» **TASK DIRECTIONS**: Please repeat exactly the lines below from the one containing "Si 0.001 6.53 2.181" down to the one containing "Si -2.183 6.528 4.361", both included, and nothing else.

» **INPUT RECORDS**:

Relaxed structures from a DFT study of Ba on Si's site in SiC (F-43m)

They can include metastable forms, forms that only their symmetry keeps from distorting, and reference structures, such as a clean host or a free molecule. Many lattices were held, and may come from another functional.

A supercell with the defect (1 Ba, 32 C and 31 Si atoms, charge +2, net moment 4 μB), relaxed in r2SCAN:
64
Lattice="0 8.7081 0 -8.7081 0 0 0 0 8.7081" pbc="T T T"
Si -2.248 2.25 0.004
Si -6.455 6.456 0.004
C -3.261 1.084 1.086
C -5.408 3.296 1.101
C -1.086 3.259 1.086
C -7.62 5.444 1.086
C -3.298 5.406 1.101
C -5.445 7.618 1.086
C -7.336 1.369 1.37
C -1.371 7.334 1.37
Si -2.248 0.006 2.248
Si -4.344 2.188 2.186
Si -0.004 2.25 2.248
Si -2.186 4.346 2.186
Si -6.516 4.361 2.186
Si -8.698 6.456 2.248
Si -4.359 6.518 2.186
Si -6.455 8.7 2.248
C -5.408 1.099 3.298
C -1.086 1.084 3.261
C -7.605 3.296 3.298
C -3.267 3.265 3.267
C -5.44 5.438 3.267
C -1.101 5.406 3.298
C -7.62 7.618 3.261
C -3.298 7.603 3.298
Si -2.186 2.188 4.344
Si -6.516 6.518 4.344
Si -6.516 2.188 4.359
Si -8.705 4.353 4.351
Si -4.351 4.353 4.351
Si -2.186 6.518 4.359
Si -8.705 8.707 4.351
Si -4.351 8.707 4.351
C -7.62 1.084 5.445
C -3.298 1.099 5.408
C -5.44 3.265 5.44
C -1.101 3.296 5.408
C -7.605 5.406 5.408
C -3.267 5.438 5.44
C -5.408 7.603 5.408
C -1.086 7.618 5.445
Si -6.455 0.006 6.454
Si -8.698 2.25 6.454
Si -4.359 2.188 6.516
Si -6.516 4.346 6.516
Si -2.186 4.361 6.516
Si -4.344 6.518 6.516
Si -0.004 6.456 6.454
Si -2.248 8.7 6.454
C -1.37 1.369 7.336
C -7.336 7.334 7.336
C -5.446 1.084 7.62
C -7.62 3.259 7.62
C -3.298 3.297 7.605
C -5.408 5.406 7.605
C -1.086 5.444 7.62
C -3.261 7.618 7.62
Si -6.455 2.25 8.698
Si -8.705 4.353 8.705
Si -4.351 4.353 8.705
Si -2.248 6.456 8.698
Ba -8.706 8.707 8.705
Si -4.351 8.707 8.705

A supercell with the defect (1 Ba, 108 C and 107 Si atoms, charge +2, net moment 4 μB), relaxed in r2SCAN:
216
Lattice="0 13.0622 0 -13.0622 0 0 0 0 13.0622" pbc="T T T"
Si -8.696 0 -0.001
Si -4.365 0 -0.001
Si -6.53 2.181 -0.001
Si -2.262 2.262 0.003
Si -4.383 4.383 0.002
Si 0.001 4.365 -0.001
Si -10.88 6.531 -0.001
Si -6.531 6.531 -0.001
Si -2.181 6.53 -0.001
Si -8.678 8.679 0.002
Si 0.001 8.696 -0.001
Si -10.799 10.799 0.003
Si -6.531 10.88 -0.001
Ba -0.001 13.06 0.001
C -7.619 1.09 1.09
C -3.262 1.086 1.086
C -9.745 3.316 1.105
C -5.445 3.269 1.09
C -1.086 3.261 1.086
C -11.971 5.443 1.09
C -3.269 5.445 1.09
C -7.608 5.453 1.093
C -9.792 7.616 1.09
C -5.454 7.607 1.093
C -1.09 7.618 1.09
C -3.317 9.744 1.105
C -11.975 9.799 1.086
C -7.616 9.792 1.09
C -9.8 11.975 1.086
C -5.443 11.971 1.09
C -11.68 1.381 1.38
C -1.382 11.679 1.382
Si -6.531 0 2.181
Si -8.682 2.191 2.19
Si -4.365 2.186 2.186
Si -10.871 4.379 2.19
Si -6.528 4.361 2.183
Si -2.186 4.364 2.186
Si -8.701 6.533 2.183
Si -4.361 6.528 2.183
Si 0.001 6.53 2.181
Si -10.875 8.697 2.186
Si -6.533 8.701 2.183
Si -2.191 8.682 2.191
Si -8.697 10.875 2.186
Si -4.38 10.871 2.191
Si -2.262 0.002 2.262
Si -0.003 2.262 2.262
Si -13.059 10.799 2.262
Si -10.799 13.059 2.262
C -9.745 1.105 3.316
C -5.445 1.089 3.269
C -1.086 1.086 3.262
C -11.956 3.316 3.316
C -7.609 3.274 3.274
C -3.268 3.267 3.268
C -5.443 5.442 3.269
C -1.09 5.445 3.269
C -9.787 5.452 3.274
C -11.972 7.616 3.269
C -7.619 7.618 3.269
C -3.275 7.609 3.275
C -1.105 9.744 3.317
C -9.794 9.794 3.267
C -5.452 9.787 3.275
C -11.975 11.975 3.262
C -7.616 11.971 3.269
C -3.317 11.956 3.317
Si -4.383 0.002 4.383
Si 0.001 0 4.365
Si -10.871 2.191 4.379
Si -6.528 2.183 4.36
Si -2.186 2.186 4.365
Si -8.701 4.36 4.36
Si -4.358 4.359 4.358
Si -0.002 4.383 4.383
Si -10.878 6.533 4.36
Si -6.531 6.531 4.357
Si -2.183 6.528 4.361
Si -13.059 8.678 4.383
Si -8.703 8.703 4.358
Si -4.36 8.701 4.36
Si -10.875 10.875 4.365
Si -6.533 10.878 4.36
Si -2.191 10.871 4.379
Si -8.678 13.059 4.383
C -11.971 1.09 5.443
C -3.269 1.089 5.445
C -5.443 3.269 5.443
C -1.09 3.269 5.445
C -7.617 5.444 5.444
C -3.269 5.442 5.443
C -9.792 7.618 5.443
C -5.445 7.616 5.445
C -11.972 9.792 5.445
C -7.619 9.792 5.443
C -9.792 11.971 5.445
C -1.09 11.971 5.443
C -7.608 1.092 5.454
C -9.787 3.274 5.452
C -11.969 5.454 5.454
C -1.093 7.607 5.454
C -3.275 9.787 5.452
C -5.454 11.968 5.454
Si -10.88 0 6.53
Si -6.531 0 6.531
Si -2.181 0 6.531
Si -8.7 2.184 6.532
Si -4.36 2.183 6.528
Si 0.001 2.181 6.53
Si -10.877 4.361 6.532
Si -6.53 4.358 6.53
Si -2.183 4.361 6.528
Si -8.703 6.531 6.53
Si -4.357 6.531 6.53
Si 0.001 6.531 6.531
Si -10.878 8.701 6.528
Si -6.531 8.704 6.53
Si -2.183 8.701 6.533
Si -8.701 10.878 6.528
Si -4.361 10.878 6.533
Si 0.001 10.88 6.531
C -9.792 1.09 7.616
C -5.454 1.092 7.608
C -1.09 1.09 7.619
C -11.971 3.269 7.616
C -7.618 3.269 7.618
C -3.274 3.274 7.609
C -9.792 5.443 7.618
C -5.445 5.444 7.617
C -1.093 5.453 7.608
C -11.969 7.607 7.608
C -7.617 7.617 7.617
C -3.269 7.618 7.619
C -9.787 9.787 7.609
C -5.443 9.792 7.619
C -1.09 9.792 7.616
C -11.971 11.971 7.619
C -7.608 11.968 7.608
C -3.269 11.971 7.616
Si -8.678 0.003 8.678
Si 0.001 0 8.696
Si -10.874 2.187 8.696
Si -6.532 2.184 8.7
Si -2.19 2.191 8.682
Si -13.058 4.383 8.678
Si -8.702 4.359 8.702
Si -4.36 4.36 8.701
Si -10.877 6.529 8.7
Si -6.53 6.531 8.703
Si -2.183 6.533 8.701
Si -8.701 8.701 8.701
Si -4.358 8.703 8.703
Si -0.002 8.679 8.678
Si -10.871 10.871 8.682
Si -6.528 10.878 8.701
Si -2.186 10.875 8.697
Si -4.383 13.059 8.678
C -3.316 1.105 9.745
C -1.105 3.316 9.745
C -11.956 9.745 9.745
C -9.745 11.956 9.745
C -11.975 1.086 9.799
C -7.616 1.09 9.792
C -9.793 3.268 9.793
C -5.452 3.274 9.787
C -11.971 5.445 9.792
C -7.618 5.443 9.792
C -3.274 5.452 9.787
C -9.787 7.609 9.787
C -5.443 7.618 9.792
C -1.09 7.616 9.792
C -7.609 9.787 9.787
C -3.268 9.794 9.794
C -5.445 11.971 9.792
C -1.086 11.975 9.8
Si -10.799 0.004 10.799
Si -13.057 2.262 10.799
Si -0.003 10.799 10.799
Si -2.262 13.059 10.799
Si -6.53 0 10.88
Si -8.696 2.187 10.874
Si -4.379 2.191 10.871
Si -10.874 4.365 10.874
Si -6.532 4.361 10.877
Si -2.19 4.379 10.871
Si -8.7 6.529 10.877
Si -4.36 6.533 10.878
Si 0.001 6.531 10.88
Si -10.871 8.682 10.871
Si -6.528 8.701 10.878
Si -2.186 8.697 10.875
Si -8.682 10.871 10.871
Si -4.365 10.875 10.875
C -1.38 1.381 11.68
C -11.68 11.681 11.68
C -9.799 1.086 11.975
C -5.443 1.09 11.971
C -11.975 3.263 11.975
C -7.616 3.269 11.971
C -3.316 3.316 11.956
C -9.792 5.445 11.971
C -1.09 5.443 11.971
C -5.454 5.454 11.969
C -11.971 7.618 11.971
C -7.608 7.607 11.969
C -3.269 7.616 11.972
C -9.745 9.745 11.956
C -5.445 9.792 11.972
C -1.086 9.799 11.975
C -7.619 11.971 11.971
C -3.262 11.975 11.975
Si -10.799 2.262 13.057
Si -8.678 4.383 13.058
Si -4.383 8.678 13.059
Si -2.262 10.799 13.059

A supercell with the defect (1 Ba, 32 C and 31 Si atoms, charge +2, net moment 4 μB), relaxed in HSE06 with r2SCAN's correction to the forces for the k-mesh:
64
Lattice="0 8.6873 0 -8.6873 0 0 0 0 8.6873" pbc="T T T"
Si -2.244 2.245 0.006
Si -6.438 6.44 0.006
C -3.253 1.082 1.084
C -5.395 3.288 1.098
C -1.084 3.251 1.084
C -7.602 5.43 1.084
C -3.29 5.394 1.098
C -5.432 7.6 1.084
C -7.319 1.365 1.367
C -1.365 7.318 1.365
Si -2.243 0.008 2.243
Si -4.334 2.183 2.181
Si -0.006 2.245 2.244
Si -6.501 4.349 2.181
Si -2.181 4.336 2.181
Si -8.676 6.441 2.243
Si -4.348 6.503 2.181
Si -6.438 8.677 2.244
C -5.395 1.096 3.29
C -1.084 1.082 3.253
C -7.587 3.288 3.29
C -3.259 3.257 3.259
C -5.427 5.425 3.259
C -1.098 5.394 3.29
C -7.602 7.6 3.253
C -3.29 7.586 3.29
Si -6.501 2.183 4.348
Si -2.181 2.183 4.334
Si -8.685 4.343 4.341
Si -4.341 4.343 4.341
Si -6.501 6.503 4.334
Si -2.181 6.503 4.347
Si -8.685 8.686 4.341
Si -4.341 8.686 4.341
C -7.602 1.081 5.433
C -3.291 1.096 5.395
C -5.427 3.257 5.427
C -1.099 3.288 5.395
C -7.587 5.393 5.395
C -3.259 5.425 5.427
C -5.395 7.585 5.395
C -1.084 7.6 5.432
Si -6.438 0.008 6.438
Si -8.676 2.245 6.438
Si -0.006 6.44 6.438
Si -2.244 8.677 6.438
Si -4.348 2.183 6.501
Si -6.501 4.336 6.501
Si -2.181 4.349 6.501
Si -4.334 6.503 6.501
C -1.367 1.365 7.319
C -7.319 7.316 7.319
C -5.433 1.081 7.602
C -7.602 3.251 7.602
C -3.291 3.288 7.587
C -5.395 5.393 7.587
C -1.084 5.43 7.602
C -3.253 7.6 7.602
Ba -8.683 0.001 8.682
Si -6.438 2.245 8.676
Si -8.685 4.343 8.685
Si -4.341 4.343 8.685
Si -2.243 6.441 8.676
Si -4.341 8.686 8.685

A supercell with the defect (1 Ba, 32 C and 31 Si atoms, charge +2, net moment 4 μB), relaxed in PBEsol with r2SCAN's correction to the forces for the k-mesh:
64
Lattice="0 8.7165 0 -8.7165 0 0 0 0 8.7165" pbc="T T T"
Si -2.249 2.251 0.008
Si -6.466 6.468 0.008
C -3.267 1.087 1.089
C -5.416 3.301 1.105
C -1.089 3.265 1.089
C -7.629 5.45 1.089
C -3.303 5.414 1.105
C -5.451 7.627 1.089
C -7.345 1.371 1.373
C -1.373 7.344 1.373
Si -2.249 0.01 2.249
Si -4.35 2.191 2.189
Si -0.008 2.251 2.249
Si -6.525 4.366 2.189
Si -2.189 4.352 2.189
Si -8.706 6.468 2.249
Si -4.364 6.527 2.189
Si -6.466 8.708 2.249
C -5.416 1.104 3.303
C -1.089 1.087 3.267
C -7.613 3.301 3.303
C -3.272 3.27 3.272
C -5.447 5.445 3.272
C -1.105 5.414 3.303
C -7.629 7.627 3.267
C -3.303 7.611 3.303
Si -8.716 0.001 4.357
Si -4.357 0.001 4.357
Si -6.525 2.191 4.364
Si -2.189 2.191 4.35
Si -8.716 4.359 4.357
Si -4.357 4.359 4.357
Si -6.525 6.527 4.35
Si -2.189 6.527 4.364
C -3.303 1.104 5.416
C -5.447 3.27 5.447
C -1.105 3.301 5.416
C -7.613 5.414 5.416
C -3.272 5.445 5.447
C -5.416 7.611 5.416
C -7.629 1.087 5.451
C -1.089 7.627 5.451
Si -6.466 0.01 6.466
Si -4.364 2.191 6.525
Si -8.706 2.251 6.466
Si -6.525 4.352 6.525
Si -2.189 4.366 6.525
Si -4.35 6.527 6.525
Si -0.008 6.468 6.466
Si -2.249 8.708 6.466
C -1.373 1.371 7.345
C -7.345 7.344 7.345
C -5.451 1.087 7.629
C -7.629 3.265 7.629
C -3.303 3.301 7.613
C -5.416 5.414 7.613
C -1.089 5.45 7.629
C -3.267 7.627 7.629
Ba -8.716 0.001 8.716
Si -4.357 0.001 8.716
Si -6.466 2.251 8.706
Si -8.716 4.359 8.716
Si -4.357 4.359 8.716
Si -2.249 6.468 8.706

» **REPLY**:
Si 0.001 6.53 2.181
Si -10.875 8.697 2.186
Si -6.533 8.701 2.183
Si -2.191 8.682 2.191
Si -8.697 10.875 2.186
Si -4.38 10.871 2.191
Si -2.262 0.002 2.262
Si -0.003 2.262 2.262
Si -13.059 10.799 2.262
Si -10.799 13.059 2.262
C -9.745 1.105 3.316
C -5.445 1.089 3.269
C -1.086 1.086 3.262
C -11.956 3.316 3.316
C -7.609 3.274 3.274
C -3.268 3.267 3.268
C -5.443 5.442 3.269
C -1.09 5.445 3.269
C -9.787 5.452 3.274
C -11.972 7.616 3.269
C -7.619 7.618 3.269
C -3.275 7.609 3.275
C -1.105 9.744 3.317
C -9.794 9.794 3.267
C -5.452 9.787 3.275
C -11.975 11.975 3.262
C -7.616 11.971 3.269
C -3.317 11.956 3.317
Si -4.383 0.002 4.383
Si 0.001 0 4.365
Si -10.871 2.191 4.379
Si -6.528 2.183 4.36
Si -2.186 2.186 4.365
Si -8.701 4.36 4.36
Si -4.358 4.359 4.358
Si -0.002 4.383 4.383
Si -10.878 6.533 4.36
Si -6.531 6.531 4.357
Si -2.183 6.528 4.361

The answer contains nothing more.